▸ **EXERCISE**:
From the records below, please repeat exactly the line that has "r2SCAN+rVV10 gives CsTe4Se2", the line that has "Calculations on CuRu$_3$(111)", and every line between them, and nothing else.

▸ **SUPPLIED MATERIAL**:
• • •
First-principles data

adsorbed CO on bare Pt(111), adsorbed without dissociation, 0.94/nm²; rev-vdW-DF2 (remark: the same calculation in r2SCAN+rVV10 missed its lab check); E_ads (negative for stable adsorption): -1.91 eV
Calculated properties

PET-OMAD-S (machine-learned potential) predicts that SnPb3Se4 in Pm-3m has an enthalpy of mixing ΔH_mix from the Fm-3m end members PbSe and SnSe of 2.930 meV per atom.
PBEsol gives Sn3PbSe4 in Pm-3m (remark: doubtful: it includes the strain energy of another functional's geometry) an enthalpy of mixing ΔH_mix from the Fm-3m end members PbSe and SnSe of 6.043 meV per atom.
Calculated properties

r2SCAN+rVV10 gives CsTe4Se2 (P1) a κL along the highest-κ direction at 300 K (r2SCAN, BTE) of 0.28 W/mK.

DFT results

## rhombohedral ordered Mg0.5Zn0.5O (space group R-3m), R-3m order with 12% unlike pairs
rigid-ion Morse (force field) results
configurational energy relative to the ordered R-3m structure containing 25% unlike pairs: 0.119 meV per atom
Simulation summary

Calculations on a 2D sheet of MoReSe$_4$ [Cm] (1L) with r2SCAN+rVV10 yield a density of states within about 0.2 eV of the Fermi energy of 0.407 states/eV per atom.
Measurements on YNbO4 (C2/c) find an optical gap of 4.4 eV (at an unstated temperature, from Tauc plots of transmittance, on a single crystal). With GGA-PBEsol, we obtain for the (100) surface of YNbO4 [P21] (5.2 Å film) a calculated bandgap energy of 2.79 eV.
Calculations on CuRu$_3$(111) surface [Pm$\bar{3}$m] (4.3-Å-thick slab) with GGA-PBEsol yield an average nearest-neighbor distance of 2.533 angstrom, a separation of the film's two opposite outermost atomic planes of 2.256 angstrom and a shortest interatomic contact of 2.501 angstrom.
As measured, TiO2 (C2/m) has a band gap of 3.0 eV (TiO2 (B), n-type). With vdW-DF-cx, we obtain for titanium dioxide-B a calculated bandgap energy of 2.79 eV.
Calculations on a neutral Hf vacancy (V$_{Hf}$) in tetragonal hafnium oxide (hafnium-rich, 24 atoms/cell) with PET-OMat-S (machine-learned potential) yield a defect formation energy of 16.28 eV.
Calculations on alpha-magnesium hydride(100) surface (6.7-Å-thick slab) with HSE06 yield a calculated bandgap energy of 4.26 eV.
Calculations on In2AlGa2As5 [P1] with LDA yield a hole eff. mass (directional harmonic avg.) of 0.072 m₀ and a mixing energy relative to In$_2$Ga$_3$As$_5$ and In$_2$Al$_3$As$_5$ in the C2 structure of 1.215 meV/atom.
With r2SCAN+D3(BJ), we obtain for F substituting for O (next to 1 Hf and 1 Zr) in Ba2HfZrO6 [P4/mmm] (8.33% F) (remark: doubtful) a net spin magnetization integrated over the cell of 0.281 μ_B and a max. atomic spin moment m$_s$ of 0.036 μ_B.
• • •
▸ **ANSWER TO THIS TASK**:
r2SCAN+rVV10 gives CsTe4Se2 (P1) a κL along the highest-κ direction at 300 K (r2SCAN, BTE) of 0.28 W/mK.

DFT results

## rhombohedral ordered Mg0.5Zn0.5O (space group R-3m), R-3m order with 12% unlike pairs
rigid-ion Morse (force field) results
configurational energy relative to the ordered R-3m structure containing 25% unlike pairs: 0.119 meV per atom
Simulation summary

Calculations on a 2D sheet of MoReSe$_4$ [Cm] (1L) with r2SCAN+rVV10 yield a density of states within about 0.2 eV of the Fermi energy of 0.407 states/eV per atom.
Measurements on YNbO4 (C2/c) find an optical gap of 4.4 eV (at an unstated temperature, from Tauc plots of transmittance, on a single crystal). With GGA-PBEsol, we obtain for the (100) surface of YNbO4 [P21] (5.2 Å film) a calculated bandgap energy of 2.79 eV.
Calculations on CuRu$_3$(111) surface [Pm$\bar{3}$m] (4.3-Å-thick slab) with GGA-PBEsol yield an average nearest-neighbor distance of 2.533 angstrom, a separation of the film's two opposite outermost atomic planes of 2.256 angstrom and a shortest interatomic contact of 2.501 angstrom.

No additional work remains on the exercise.